A not-too-uncommon sight in Cambodia is seeing one car towing another using an improvised wooden towbar. If you don’t have a chain or a strong rope, it’s the next best thing, although usually bamboo is the wood of choice because it’s so readily available.
Category: Daily Life in Cambodia
More Fast Food
A lot of the business in the informal sector in Cambodia is on wheels, like this food serving cart. It’s kept in the living room during the night but in the morning is rolled out on to the sidewalk and hooked up to the propane tank. The large bowls behind the glass will contain several different pre-prepared offerings which can be served on demand. The prices list at $1.50 or $1.75 for bowl of rice with your selected topping.
The Informal Economy
I don’t know the official percentages but a huge part of the economy in Cambodia is informal. 85% are involved in agriculture and most of the non-agricultural people work in the informal economy rather than in established business with 9-to-5 jobs. Many, many households are running some sort of business out of their homes–maybe in addition to a formal job–and then there are these pop-up businesses everywhere.
Phnom Penh’s Fast Food
Cambodia has some fast food outlets–the first and only Carl’s, Jr opened up last week and we have KFC and pizza outlets, but most fast food in Phnom Penh is served as in the picture above. There are numerous stalls set up and taken down every day that provide a variety of dishes, mostly big pots of vegetables with some meat that is served over rice. It’s pre-cooked–Cambodian people don’t value hot food as something desirable–and you just point to the pot that looks good today. I tend to avoid the stalls where the dishes are washed in the big tubs of water there on the street.
It’s a Mouthful
One of the givens in translation work in Cambodia or in producing documents in both Khmer and English is that the Khmer document is always going to be much longer than the English. That makes this sign outside the National Council for Solidarity Front for the Development of Cambodia Motherland a bit unusual because the Khmer title appears shorter than the English version. Would anyone like to venture a guess what the NCSFDCM actually does? I haven’t a clue.
Starting the STOP Signs
See the STOP sign on the corner, behind the two pickup trucks? It’s brand new–and a total waste. I have seen maybe twenty STOP signs in the city and all of them are old and TOTALLY IGNORED. I believe it is the absolute truth that there is not one driver in Cambodia that has ever stopped for a STOP sign in Cambodia. This is the only new sign I have seen. The others all seem to be 20-30+ years old. Why they erected this one and why they chose the corner of our dinky little street, I have no idea. ….The Kingdom of Wonder.
An Unknown Road
The dealer sticker on this Toyota says it came from Sierra Toyota in Sierra Vista, Arizona. The license plate says it’s now registered and on the streets of Phnom Penh, Cambodia. The vast majority of the cars sold here are used cars from the United States. I would love to know the circuitous route by which a car gets from Arizona to Cambodia.
Working from Home
This is a fishing boat belong to a Vietnamese family who have the Mekong River in Phnom Penh as their fishing grounds. (I always hope the fish I eat are NOT caught in the river here since Phnom Penh has no sewage treatment.) This boat is also their home. Note the mast with a TV antenna on it. These people are essentially stateless and become the scapegoats for everything that the Cambodian government screws up.
Secondhand Is New…
These are secondhand washing machines and freezers and air conditioners for sale on a sidewalk in Tuol Kork. The appliances may be used but having secondhand units for sale is a new development in Cambodia. Previously such appliances were barely available, and the rich families who could afford them held on to them. Now there has been enough development and rising incomes that more and more people can afford such appliances and a secondhand market has emerged.
After the Holiday
Cambodia has a real problem with holidays. First of all, there are 25 public holidays (the U.S. has 11) so more than a month of work days is lost. Then whenever a public holiday falls on a Saturday, the following Monday is given off, too. (That happened October 3rd because the Pchum Ben holiday was Friday, Saturday, and Sunday).

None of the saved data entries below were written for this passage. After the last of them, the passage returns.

First-principles data

Q: What does LC-ωPBE give for NaKRbAs (space group P63mc)?
A: The atomic volume is 33.4 Å³/atom.

Q: What does r2SCAN meta-GGA give for Ta2BaAs2O11 (space group R-3m)?
A: The atomic volume is 15.6 Å³/atom.

Task: estimate the r2SCAN+D3(BJ) result for Pb3Sn3C4Ge2 (space group Pmm2).
Answer: electronic density of states near the Fermi level (within about 0.4 eV) 0.139 states/eV per atom

Task: estimate the r2SCAN meta-GGA result for Zn2CdMg3Te6 (space group Cm).
Answer: directional harmonic mean hole mass ⟨1/mh*⟩⁻¹ 0.419 m0

Q: What does HSE06 hybrid DFT give for CaInSn (space group P63/mmc) (at 1 GPa)?
A: The calculated electronic band gap is 0.00 eV.

Task: estimate the DFT-LDA result for LiHfRhGe (space group F-43m).
Answer: lowest zone-center optical phonon frequency (negative if imaginary) 178.4 cm-1

Q: What does DFT (PBEsol) give for GaSiO3 (space group P-31m) ([1-100]–[0001] shear strain: +2.25%)?
A: The directional harmonic mean hole mass ⟨1/mh*⟩⁻¹ is 0.575 m0, the strain energy is 0.757 meV atom⁻¹ and the stress in shear is 0.939 GPa.

Q: What does HSE06+BSE give for PbNiH6 (space group R-3m) ((10-10) plane strained biaxially by -1.2%)?
A: The index of refraction at 589 nm (excitons included) is 3.374.

Task: estimate the PET-OMAD-S+D3(BJ) (machine-learned potential) result for C2H4N2O2 (space group P21/c).
Answer: atomic volume 8.4 Å³/atom
Experimentally, it has a volume of 8.97 Å³/atom (100 K, diffraction).

Q: What does SCAN give for SnCdMg2O4 (space group Imm2)?
A: The calculated minimum vertical band gap is 1.942 eV.

Task: estimate the DFT-LDA result for HgP2 (space group R3m).
Answer: calculated electronic band gap 0.00 eV

Task: estimate the PET-OMAD-S (machine-learned potential) result for GaInCu2S4 (space group I-42m).
Answer: isotropic shear modulus μ (Hill approximation) 27.56 GPa, Young's modulus (Voigt–Reuss–Hill average) 73.95 GPa, elastic stiffness constant C11 100.7 GPa, elastic stiffness constant C12 69.33 GPa, elastic stiffness constant C13 66.80 GPa and elastic stiffness constant C33 94.98 GPa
Formula & Space group & Case & Functional & Remark & Maximum site-projected spin moment [Bohr magnetons] & experiment \\
\hline
Li2 Na2 Np1 O5 & Cm & (010) facet, 6.7 Å slab & HSE06 & - & 1.021 & - \\
NiTaO4 & I41md & (100) surface, 9.8 Å film & SOGGA & - & 0.794 & - \\
Mn1 Sn1 & P6/mmm & (10-11) facet, 4.2 Å slab & HSE06 & - & 4.233 & - \\
Br2 Cl4 Cs1 K1 Mn1 & I-4m2 & - & r2SCAN & - & 3.122 & - \\
Cr1 O6 Sc1 Sr3 & R-3c & - & MGGAC & not the ground state & 2.781 & - \\
CmCl3 & P63/m & (0001) surface, 6.2 Å film & HISS & - & 6.838 & - \\
Fe1 O4 P1 & P-1 & - & HLE16 & - & 4.028 & Fe1 O4 P1 (Pnma): ordered moment = 4.15 μB (for Fe, at 2 K, by neutron diffraction, on a powder) \\
Hf1 Mo1 O6 V2 & R3 & - & vdW-DF-C09 & doubtful & 1.716 & - \\
Ga1 Mo4 Se8 & I-4m2 & - & AM05 & doubtful: the smearing may have much effect on the result & 0.174 & - \\
sinoite (Si2N2O) & - & Nb incorporated on the Si sublattice (NbSi), 1 of 16 replaced & PBEsol+SOC & doubtful: differences from other cells or methods may come from unequal k-meshes, smearings or other settings & 0.696 & - \\
O4 Ti1 V1 & C2/m & (001) facet, 6.2 Å slab & PBEsol & - & 0.512 & - \\
Co5 Fe1 Ni2 & I4/mmm & (100) facet, 5.2 Å slab & HSE06 & - & 3.367 & - \\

First-principles data

DFT-r2SCAN run on tetragonal Ir₃CuAl₄ (P4/mmm, #123) finished: V/N = 13.3 Å3/atom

Calculated properties

C14H10N6S4Zn [No. 18], vacancy on the N sublattice (V_N), 4c site (0.11, 0.05, 0.4), in equilibrium with the host's decomposition products by r2SCAN+rVV10 with HSE06 band edges (remark: further charges may be stable) → E_form at the VBM (q = +1) 1.13 eV, E_form at the VBM (q = 0) 2.23 eV
Cd2OS(101) surface [No. 122], terminated by a half layer of Cd over S by DFT-r2SCAN → outward shift δz of outer Cd atoms with respect to mid-slab -0.62 Å
AgMgGaF6 [No. 163], H interstitial (H_i), growth conditions giving the lowest defect formation energy by r2SCAN with HSE06 band edges → E_form at the VBM (q = +1) -0.54 eV, E_form at the VBM (q = 0) 3.01 eV, E_form at the VBM (q = -1) 5.73 eV
molybdenite (molybdenum disulfide) [No. 194], N–Re complex (N_S–Re_Mo) by DFT-r2SCAN → E(d = 3.98 Å) − E(nearest pair) for q = 0 (lowest found) 0.10 eV, E(d = 4.61 Å) − E(nearest pair) for q = 0 (lowest found) 0.33 eV, E(d = 5.08 Å) − E(nearest pair) for q = 0 (lowest found) 0.10 eV
corundum alumina, migration of the Ga interstitial, +1 charge state by DFT-HSE06 (remark: this method missed its lab check) → ΔEm for three-dimensional migration 1.83 eV
LaSn3S6(001) surface [No. 11], terminated by Sn over S by r2SCAN+rVV10 → surface energy σ 0.3 J m-2
CdI2-type hafnium diselenide, As incorporated on the Se sublattice (As_Se), growth conditions giving the lowest defect formation energy by r2SCAN+rVV10 with HSE06 band edges (remark: further charges may be stable) → E_form at the VBM (q = +1) 1.57 eV, E_form at the VBM (q = -1) 1.58 eV
c-indium oxide, Zn–Zn complex (Zn_In–Zn_In) by DFT-HSE06 (remark: the host may rearrange around Zn_In–Zn_In(+1); the host may rearrange around Zn_In(+1)) → pairing energy for (Zn_In–Zn_In)^{+} formed from Zn_In^{0} + Zn_In^{+} (> 0 is attractive) 1.45 eV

Calculated properties

According to TPSS, BiBa₄Sb [I4mm] (-1% biaxial strain in the (001) plane) has a calculated electronic band gap of 0.00 eV.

| formula | space group | system | functional | remark | ρ0 [μΩ cm] | specific residual resistivity of the defects ρ0/c [μΩ cm per % of sites] |
|---|---|---|---|---|---|---|
| RhAl | Pm-3m | randomly placed Cl atoms on Rh sites, 6.1 per 100 lattice sites, or 12% of the Rh sites, atoms at rest, averaged over directions | PBEsol + Kubo-Greenwood | not checked against measurements; many defects may have changed form on relaxing | 186 | 30 |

{"formula": "interstitial-type O defect in an electrode/dielectric/electrode stack of TiN(111) and amorphous HfO2 with 5.2 more O per square nanometre", "case": "1.3 Å from the electrode's outer plane at interface 2, 8.6×10¹³ per cm²", "xc": "PBEsol", "remark": "one site in one model; the defect moves or rebonds away from this site; includes a wider rearrangement of the stack; not checked against measurements", "E_f at the electrode's E_F (O2 molecule reference) [eV]": -6.67}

reaction of adsorbed cyclo[CH(O)CH2CH2CHCHCH] with adsorbed O to adsorbed cyclo[CCH(O)CH2CH2CHCH] and OH on Ru(10-11) by harmonic transition-state theory on rev-vdW-DF2 (remark: this method missed its lab check on barriers) -> log10 of the forward rate constant in s⁻¹ at 200 °C, per site at unit coverages 1.2, log10 of the forward rate constant in s⁻¹ at 300 °C, per site at unit coverages 3.3, log10 of the forward rate constant in s⁻¹ at 400 °C, per site at unit coverages 4.8, log10 kb (s⁻¹ per site, unit coverages) at 300 °C 5.1
Al(CH3)Cl2* dissociation to Al(CH3)Cl* + Cl* at the (111) surface of molybdenum by harmonic transition-state theory on r²SCAN+rVV10//rev-vdW-DF2 (remark: the same calculation in rev-vdW-DF2 missed its lab check on barriers) -> log10 of the forward rate coefficient in s⁻¹ at 200 °C 9.6, log10 of the forward rate coefficient in s⁻¹ at 300 °C 10.0, log10 of the forward rate coefficient in s⁻¹ at 400 °C 10.4, log10 kb (s⁻¹ per site, unit coverages) at 300 °C 8.1, log10 of the reactive uptake coefficient per gas-surface collision at T = 300 °C 0.0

Calculated properties

Q: What does r2SCAN+rVV10 give for tetragonal LaRuAuGa2 (space group P4/nmm)?
A: The volume is 19.8 A^3/atom.

Q: What does r2SCAN+rVV10 give for orthorhombic TaNiB (space group Cmcm) (at a pressure of 2 GPa)?
A: The volume is 10.8 A^3/atom.

Task: estimate the LAK result for MgTaRh2 (space group Fm-3m).
Answer: volume 15.8 A^3/atom

Q: What does DFT-r2SCAN give for tetragonal PdCu2Al3 (space group P4/mmm) ((001) in-plane biaxial strain of -0.8%)?
A: The volume is 13.3 A^3/atom.

Q: What does DFT-PBEsol give for Ag8Cd (space group I4/mmm)?
A: The volume is 16.9 A^3/atom.

Task: estimate the DFT-PBEsol result for Cr3Al4 (space group I4/mmm) (-0.8% biaxial strain in the (001) plane).
Answer: volume 13.1 A^3/atom

Task: estimate the TM result for monoclinic MgWO4 (uniaxial [010] strain of -1%).
Answer: volume 10.9 A^3/atom
Measurements on unstrained MgWO4 (P2/c) find a volume of 11.00 Å³/atom (diffraction).

Task: estimate the MS0 result for tetragonal Y2ZrIr3 (space group P4/mmm).
Answer: volume 19.1 A^3/atom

Calculated properties

compound, space group, functional, bulk modulus [GPa]
Sr3ScIn4, P4/mmm, r²SCAN, 38
CaBi2TeO8, Cmmm, r²SCAN, 135
Al2Ti5N3, "R-3m, No. 166", r²SCAN, 182
C13H7Cl2FO2, P21, r2SCAN+rVV10, 12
With r²SCAN, we obtain for an O atom (bonded to 3 In and 1 Zn; 3.04 Å from the defect) at an O vacancy holding one H (charge +1; as H on metal; the missing O was bonded to 2 In, 1 Ga and 1 Zn; nearest metals Ga at 1.8 Å, In at 2.2 Å, In at 2.3 Å, Zn at 2.4 Å and In at 3.6 Å) in amorphous InGaZnO4 (cooled at 270 K/ps) (remark: such values missed their lab check; a learned potential made the glass) a C_Q(¹⁷O) of 3.57 MHz and an EFG asymmetry parameter η of 0.40.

- Σ3 (112) symmetric tilt grain boundary about the [11̄0] axis in CsCl-type NiAl, with W substituting for Ni, solute coverage 2.49 atoms/nm²: LAK + Landauer transport (remark: the same calculation in r2SCAN missed its lab check on pure metals' clean boundaries; may not be converged) solute-induced increase in specific grain boundary resistance 0.455 fΩ m², resistance-area product 0.761 fΩ m², 1 − T̄ (T̄ = mean electron transmission probability) 44.3 %, conductance per area from the Landauer formula 0.5823 ×10¹⁵ S/m²
- intermediate of the gas-phase protolysis Ru(EtCp)(dmpd) + HCl → Ru(EtCp)Cl + Hdmpd, singlet, whose only reacting bonds are the old Ru-C and the new H-C; Hdmpd: 2,4-dimethyl-1,3-pentadiene, dmpd: 2,4-dimethylpentadienyl: PW6B95-D3(BJ)//ωB97X-D3(BJ) (remark: not checked against measurements) ΔH_298 with respect to the isolated reactants 26.4 kJ mol⁻¹
- CHNH₂_ads → NH₂_ads + CH_ads step on the Ru/Si-terminated surface of CsCl-type RuSi(110): rev-vdW-DF2 (remark: this method missed its lab check) Ea from the adsorbed reactant 1.35 eV
- gas-phase reaction LaF → La + F: a collision-limit estimate on CCSD(T)//PBE0-D3(BJ) (remark: not checked against measurements; spin-orbit coupling is treated only roughly; a ground state's spin is unsure) upper-limit estimate of log10(k∞ / s⁻¹) at T = 200 °C -55.7, upper-limit estimate of log10(k∞ / s⁻¹) at T = 300 °C -43.3, upper-limit estimate of log10(k∞ / s⁻¹) at T = 400 °C -34.6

Task: estimate the DFT (r2SCAN) result for ordered Hg0.75Zn0.25S0.25Te0.75 (space group #160).
Answer: volume 31.1 Å³/atom

Task: estimate the PBE0-1/3 result for Ag2CdSiS4 (space group #31).
Answer: volume 22.4 Å³/atom

Q: What does mBEEF give for ZnPt2Ga (space group I4/mmm)?
A: The volume is 14.0 Å³/atom.

Task: estimate the MACE-MPA-0 (machine-learned potential) result for Pd7Ir (space group Fm-3m).
Answer: volume 15.2 Å³/atom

Simulation summary

Crystal & Case & Theory & Remark & κ$_{lat}$ at room temperature with boundary scattering (L = 20 nm) [W/(m·K)] & κ$_{lat}$ at room temperature with boundary scattering (L = 100 nm) [W/(m·K)] & κ$_{lat}$ at room temperature with boundary scattering (L = 1000 nm) [W/(m·K)] \\
\hline
4H-SiC & substitutional tellurium on the carbon site, polytype 4H, quasicubic carbon site, 1×10^20 charge-neutral defects per cm³, mean over all directions & PBEsol (partly with r2SCAN force constants) + T-matrix and Boltzmann transport & the same calculation in r2SCAN missed its lab check; from a small supercell, whose images affect the defect strongly & 23.2 & 46.2 & 70.0 \\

First-principles data

FeSn2 [I4/mcm] was studied in PBEsol (remark: not the ground state), where its mean atomic volume equals 18.1 A^3/atom. In the lab, it shows a volume of 18.97 Å³/atom (diffraction). Within r2SCAN, Bi substituting for Te (next to 1 Cd and 3 Zn) in Cd2Zn2S3Te [P3m1] (1 in 6) is found to have a lattice parameter a of 4.077 Å, a unit cell dimension c of 27.34 Å, a mean dopant–neighbour distance over the 4 closest atoms of 2.663 Å and a volume change per atom of 0.011 %.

Besides all the time off and lost productivity, the trash piles up as seen above. Households here do not use garbage cans or dumpsters. Everything is put in plastic bags and left on the street. When there is a long holiday, the piles get rather large.
The man squatting in the picture is putting air in a motorcycle tire. His “gas station” consists of the orange air compressor and a bucket of water and a patch kit for repairing flat tires.